SpaceX is reportedly preparing to spend at least $55 billion on a Texas factory that would push the company into AI chip manufacturing at enormous scale.

Reports from The New York Times and CNBC, citing details in a public hearing notice filed in Grimes County, say the project centers on a plant known as “Terafab” in the Austin area. The filing suggests the price tag will be steep even by the standards of a company already known for betting big on hardware, infrastructure, and long timelines.

A reported $55 billion chip plant would mark a dramatic expansion of SpaceX beyond rockets and satellites and into the core machinery powering the AI boom.

The move fits a broader scramble across the tech industry to secure the chips that train and run advanced AI systems. Demand for that hardware keeps climbing, and companies now see control over supply as a strategic advantage, not just a manufacturing detail. If SpaceX follows through, it would join a crowded and capital-intensive fight where scale, speed, and access to power matter as much as design.

Key Facts

  • Reports indicate SpaceX plans to invest at least $55 billion in an AI chip plant.
  • The project is reportedly called “Terafab.”
  • A public hearing notice filed in Grimes County points to the planned facility.
  • The plant would be located in the Austin, Texas, area, according to reports.

What remains unclear matters just as much as the headline figure. The public reporting does not yet answer when construction would begin, what kind of chips the plant would make, or how the output would connect to Elon Musk’s wider AI ambitions.
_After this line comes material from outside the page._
7.518, -7.491], [-0.054, 6.063, -7.258], [-10.401, 7.119, -7.372], [-6.308, 7.3, -7.288], [-2.046, 1.414, -7.282], [-4.116, 6.338, -6.862], [-8.308, 4.557, -5.193], [-6.231, 8.88, -5.193], [-4.154, 4.557, -5.193], [-6.231, 2.96, -5.193], [-8.308, 10.478, -5.193], [-10.385, 8.88, -5.193], [0.0, 4.557, -5.193], [-2.077, 2.96, -5.193], [-8.308, 5.92, -3.116], [-6.231, 7.283, -3.116], [-4.154, 5.92, -3.116], [-2.077, 7.283, -3.116], [-12.462, 5.92, -3.116], [-10.385, 7.283, -3.116], [0.0, 5.92, -3.116], [-2.077, 1.363, -3.116], [-8.308, 4.557, -1.038], [-6.231, 8.88, -1.038], [-4.154, 4.557, -1.038], [-6.231, 2.96, -1.038], [-8.308, 10.478, -1.038], [-10.385, 8.88, -1.038], [0.0, 4.557, -1.038], [-2.077, 2.96, -1.038], [-8.308, 5.92, 1.038], [-6.231, 7.283, 1.038], [-4.154, 5.92, 1.038], [-2.077, 7.283, 1.038], [-12.462, 5.92, 1.038], [-10.385, 7.283, 1.038], [0.0, 5.92, 1.038], [-2.077, 1.363, 1.038], [-8.308, 4.557, 3.116], [-6.231, 8.88, 3.116], [-4.154, 4.557, 3.116], [-2.077, 8.88, 3.116], [-8.308, 10.478, 3.116], [-10.385, 8.88, 3.116], [0.0, 4.557, 3.116], [-2.077, 2.96, 3.116], [-8.308, 5.92, 5.193], [-6.231, 7.283, 5.193], [-4.154, 5.92, 5.193], [-2.077, 7.283, 5.193], [-12.462, 5.92, 5.193], [-10.385, 7.283, 5.193], [0.0, 5.92, 5.193], [-2.077, 1.363, 5.193], [-0.024, 4.166, 6.846], [-8.327, 10.512, 7.098], [-8.257, 4.383, 7.009], [-6.3, 8.895, 7.328], [-4.151, 4.494, 7.513], [-2.127, 2.755, 7.513], [-2.068, 8.705, 7.505], [-10.27, 8.714, 7.376], [0.851, 5.349, 8.71], [3.218, 5.703, 9.081], [-8.621, 5.158, 9.194], [-3.816, 5.285, 9.903], [-3.27, 7.882, 9.867], [-10.46, 6.748, 10.09], [-6.407, 9.065, 10.073], [-1.352, 1.99, 10.188], [-9.253, 9.183, 10.216], [-0.746, 5.155, 10.432], [-6.563, 5.275, 10.758], [-8.184, 11.892, 11.479], [-9.3, 4.916, 11.513], [-5.216, 7.547, 11.528], [0.334, 3.043, 11.632], [-2.456, 3.807, 11.677], [-2.296, 6.652, 11.692], [-0.305, 8.203, 12.255], [2.287, 4.544, 12.399], [-2.801, 9.204, 12.42], [-7.576, 6.722, 12.414], [-9.911, 7.593, 12.478], [-7.542, 9.203, 12.453], [-4.615, 4.994, 12.506], [-1.997, 1.251, 12.602], [-0.114, 5.5, 12.74], [-5.157, 9.243, 13.407], [-10.745, 5.349, 13.432], [0.319, 1.389, 13.523], [-3.835, 7.204, 13.505], [-1.039, 3.338, 13.625], [-2.416, 5.268, 13.658], [-1.475, 7.505, 14.428], [-3.414, 3.095, 14.446], [-8.895, 11.023, 14.434], [-8.404, 5.494, 14.391], [-6.146, 7.092, 14.381], [1.323, 3.515, 14.454], [-5.957, 4.356, 14.501], [-8.62, 8.249, 14.517], [1.114, 6.272, 14.664], [-6.713, 9.642, 15.392], [-1.166, 1.734, 15.497], [-4.014, 5.669, 15.484], [-3.654, 8.852, 15.405], [-10.561, 6.887, 15.42], [-0.835, 4.931, 15.518], [-9.096, 4.989, 16.706], [0.626, 3.008, 16.761], [-2.177, 6.965, 16.735], [-7.962, 7.26, 16.715], [1.756, 5.277, 16.798], [-5.201, 3.322, 16.705], [-5.455, 7.598, 16.707], [-8.19, 11.526, 16.736], [-2.677, 3.632, 16.75], [-6.583, 5.314, 16.716], [-9.326, 9.253, 16.717], [0.336, 7.29, 16.78], [-3.657, 8.846, 18.028], [-10.564, 6.888, 18.037], [-0.882, 4.907, 18.064], [-6.717, 9.635, 18.014], [-1.19, 1.738, 18.06], [-3.962, 5.686, 18.036], [-8.636, 8.262, 18.895], [1.034, 6.284, 18.932], [-5.887, 4.313, 18.886], [-8.398, 5.488, 19.02], [1.301, 3.513, 19.052], [-1.488, 7.459, 19.035], [-6.135, 7.09, 19.018], [-8.894, 11.03, 19.039], [-3.371, 3.137, 19.042], [-10.722, 5.299, 19.996], [-1.038, 3.32, 20.02], [-3.813, 7.271, 20.012], [-5.19, 9.25, 19.992], [0.358, 1.35, 20.017], [-2.43, 5.293, 20.005], [-9.756, 7.461, 20.949], [-0.094, 5.478, 20.974], [-7.009, 3.534, 20.949], [-7.513, 9.056, 20.976], [-1.993, 1.154, 20.958], [-4.777, 5.099, 20.968], [-7.26, 6.296, 21.067], [2.447, 4.306, 21.086], [-4.514, 2.338, 21.068], [-8.107, 11.609, 21.986], [-2.596, 3.703, 21.967], [-5.346, 7.667, 21.984], [-9.176, 4.931, 21.957], [0.529, 2.944, 21.994], [-2.269, 6.876, 21.973]]}}, {"contact_face": "(101)", "contact_strains_percent": [4.0, -3.4], "area_angstrom2": 98.4, "formula": "As56Ga28In28Si36V61", "electron_barrier_eV": -0.11, "hole_barrier_eV": 0.63, "interface_energy_J_per_m2": 1.35, "k_mesh": [4, 2, 1], "largest_force_eV_per_angstrom": 0.061, "relaxation_settled": true, "thickest_mixed_layer_angstrom": 0.0, "contact_atoms": 97, "contact_atoms_over_3.6_angstrom_from_the_semiconductors": 61, "structure_from_the_learned_potential": {"lattice_angstrom": [[4.154, 5.92, 0.0], [-12.462, 5.92, 0.0], [-2.233, -0.974, 41.707]], "species": ["Si", "Si", "V", "V", "V", "V", "Si", "Si", "V", "V", "Si", "Si", "V", "V", "V", "V", "Si", "Si", "V", "V", "V", "V", "Si", "Si", "Si", "V", "V", "Si", "V", "V", "V", "As", "In", "In", "As", "As", "In", "As", "In", "Ga", "As", "As", "Ga", "As", "Ga", "Ga", "As", "As", "As", "In", "As", "As", "In", "In", "In", "Ga", "Ga", "Ga", "Ga", "As", "As", "As", "As", "As", "In", "As", "In", "As", "In", "As", "In", "Ga", "As", "Ga", "As", "Ga", "As", "Ga", "As", "As", "In", "As", "In", "As", "In", "As", "In", "Ga", "As", "Ga", "As", "Ga", "As", "Ga", "As", "As", "In", "As", "In", "As", "In", "As", "In", "Ga", "As", "Ga", "As", "Ga", "As", "Ga", "As", "As", "As", "As", "As", "In", "In", "In", "In", "Ga", "Ga", "Ga", "Ga", "As", "As", "As", "As", "In", "As", "As", "In", "As", "As", "In", "In", "As", "Ga", "As", "Ga", "As", "Ga", "As", "Ga", "V", "V", "V", "Si", "Si", "V", "Si", "Si", "V", "V", "V", "V", "Si", "Si", "V", "V", "V", "V", "Si", "Si", "V", "V", "Si", "Si", "V", "V", "V", "V", "Si", "Si", "V", "V", "V", "V", "Si", "Si", "V", "V", "V", "V", "Si", "Si", "V", "V", "Si", "Si", "V", "V", "V", "V", "Si", "Si", "V", "V", "Si", "Si", "V", "V", "V", "V", "Si", "Si", "V", "V", "V", "V"], "cartesian_positions_angstrom": [[-8.334, 8.528, -18.107], [-2.116, 5.603, -18.033], [-2.078, 3.146, -18.009], [-8.305, 6.078, -17.82], [-0.536, 7.576, -17.746], [-6.777, 10.498, -17.729], [0.5, 3.179, -17.852], [-5.762, 6.102, -17.713], [2.655, 4.485, -17.734], [-3.623, 7.465, -17.669], [1.75, 6.706, -17.405], [-4.544, 9.658, -17.211], [-10.407, 7.391, -17.076], [-4.18, 4.42, -16.93], [-0.046, 5.164, -16.514], [-6.387, 8.082, -16.384], [-8.098, 11.815, -16.26], [-1.845, 8.818, -16.137], [-0.654, 2.198, -15.974], [-6.944, 5.111, -15.752], [-3.507, 2.116, -15.647], [-8.491, 9.449, -15.636], [-2.128, 4.124, -15.646], [1.518, 3.466, -15.662], [-4.749, 6.4, -15.528], [-2.184, 6.524, -15.506], [-5.834, 10.891, -15.382], [-8.539, 6.988, -15.376], [2.248, 5.704, -15.073], [-3.968, 8.645, -14.96], [-10.923, 7.24, -14.458], [-0.07, 6.226, -14.222], [-4.662, 3.77, -13.644], [-6.53, 8.546, -13.682], [-7.989, 11.0, -13.665], [-8.183, 4.715, -13.572], [-1.586, 2.201, -13.494], [-3.108, 7.089, -13.196], [0.928, 3.788, -13.021], [-4.581, 5.708, -11.748], [-10.384, 7.297, -11.73], [-1.375, 7.782, -11.658], [-8.418, 5.879, -11.372], [-6.435, 7.281, -11.412], [0.135, 5.873, -11.313], [-8.15, 11.784, -11.209], [-1.926, 1.25, -11.163], [-4.15, 4.705, -9.458], [-8.316, 4.502, -9.346], [-10.397, 8.819, -9.483], [0.016, 4.542, -9.262], [-8.287, 10.376, -9.252], [-2.013, 8.912, -9.386], [-6.21, 8.822, -9.291], [-2.125, 3.066, -9.287], [-8.328, 5.896, -7.27], [-4.132, 5.935, -7.283], [-8.316, 11.849, -7.245], [0.011, 5.941, -7.224], [-10.389, 7.281, -7.325], [-2.059, 7.312, -7.302], [-2.083, 1.384, -7.268], [-6.234, 7.235, -7.244], [-8.308, 4.557, -5.193], [-6.231, 8.88, -5.193], [-4.154, 4.557, -5.193], [-6.231, 2.96, -5.193], [-8.308, 10.478, -5.193], [-10.385, 8.88, -5.193], [0.0, 4.557, -5.193], [-2.077, 2.96, -5.193], [-8.308, 5.92, -3.116], [-6.231, 7.283, -3.116], [-4.154, 5.92, -3.116], [-2.077, 7.283, -3.116], [-12.462, 5.92, -3.116], [-10.385, 7.283, -3.116], [0.0, 5.92, -3.116], [-2.077, 1.363, -3.116], [-8.308, 4.557, -1.038], [-6.231, 8.88, -1.038], [-4.154, 4.557, -1.038], [-6.231, 2.96, -1.038], [-8.308, 10.478, -1.038], [-10.385, 8.88, -1.038], [0.0, 4.557, -1.038], [-2.077, 2.96, -1.038], [-8.308, 5.92, 1.038], [-6.231, 7.283, 1.038], [-4.154, 5.92, 1.038], [-2.077, 7.283, 1.038], [-12.462, 5.92, 1.038], [-10.385, 7.283, 1.038], [0.0, 5.92, 1.038], [-2.077, 1.363, 1.038], [-8.308, 4.557, 3.116], [-6.231, 8.88, 3.116], [-4.154, 4.557, 3.116], [-2.077, 8.88, 3.116], [-8.308, 10.478, 3.116], [-10.385, 8.88, 3.116], [0.0, 4.557, 3.116], [-2.077, 2.96, 3.116], [-8.308, 5.92, 5.193], [-6.231, 7.283, 5.193], [-4.154, 5.92, 5.193], [-2.077, 7.283, 5.193], [-12.462, 5.92, 5.193], [-10.385, 7.283, 5.193], [0.0, 5.92, 5.193], [-2.077, 1.363, 5.193], [-8.341, 4.509, 7.238], [-4.14, 4.546, 7.238], [0.0, 4.561, 7.279], [-8.298, 10.488, 7.305], [-2.058, 2.952, 7.255], [-10.376, 8.892, 7.26], [-2.076, 8.89, 7.274], [-6.273, 8.842, 7.296], [-4.17, 5.919, 9.274], [-8.34, 5.826, 9.303], [-0.034, 6.007, 9.302], [-8.23, 11.824, 9.411], [-2.034, 1.301, 9.312], [-6.297, 7.202, 9.368], [-10.328, 7.285, 9.361], [-2.102, 7.331, 9.394], [-2.152, 3.093, 11.153], [-8.405, 4.31, 11.291], [-4.254, 4.608, 11.314], [-10.343, 9.09, 11.24], [-0.012, 4.622, 11.334], [-8.199, 10.574, 11.596], [-6.357, 8.649, 11.546], [-2.11, 8.713, 11.651], [-3.211, 6.0, 13.133], [-8.704, 5.251, 13.478], [1.422, 2.271, 13.625], [-7.328, 11.665, 13.767], [-2.436, 2.213, 13.664], [-0.058, 4.657, 13.806], [-6.461, 7.12, 13.88], [-1.884, 8.981, 14.296], [-8.75, 7.533, 14.893], [-2.475, 4.466, 14.921], [-4.34, 6.689, 15.311], [-8.028, 9.774, 15.43], [1.945, 6.217, 15.393], [-0.678, 2.348, 15.382], [-4.342, 9.137, 15.45], [-1.788, 6.757, 15.464], [-7.054,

Those gaps leave room for caution, but they do not shrink the significance of the plan itself: a project this large would signal long-term confidence in domestic chip production and in AI demand that shows no sign of cooling.

The next steps will likely come through local hearings, regulatory filings, and more detailed disclosures about the site and its purpose. For Texas, the project could deepen the state’s role as a center for advanced manufacturing. For the AI industry, it would sharpen a trend already underway: companies no longer want to just buy the future’s most important hardware — they want to build it themselves.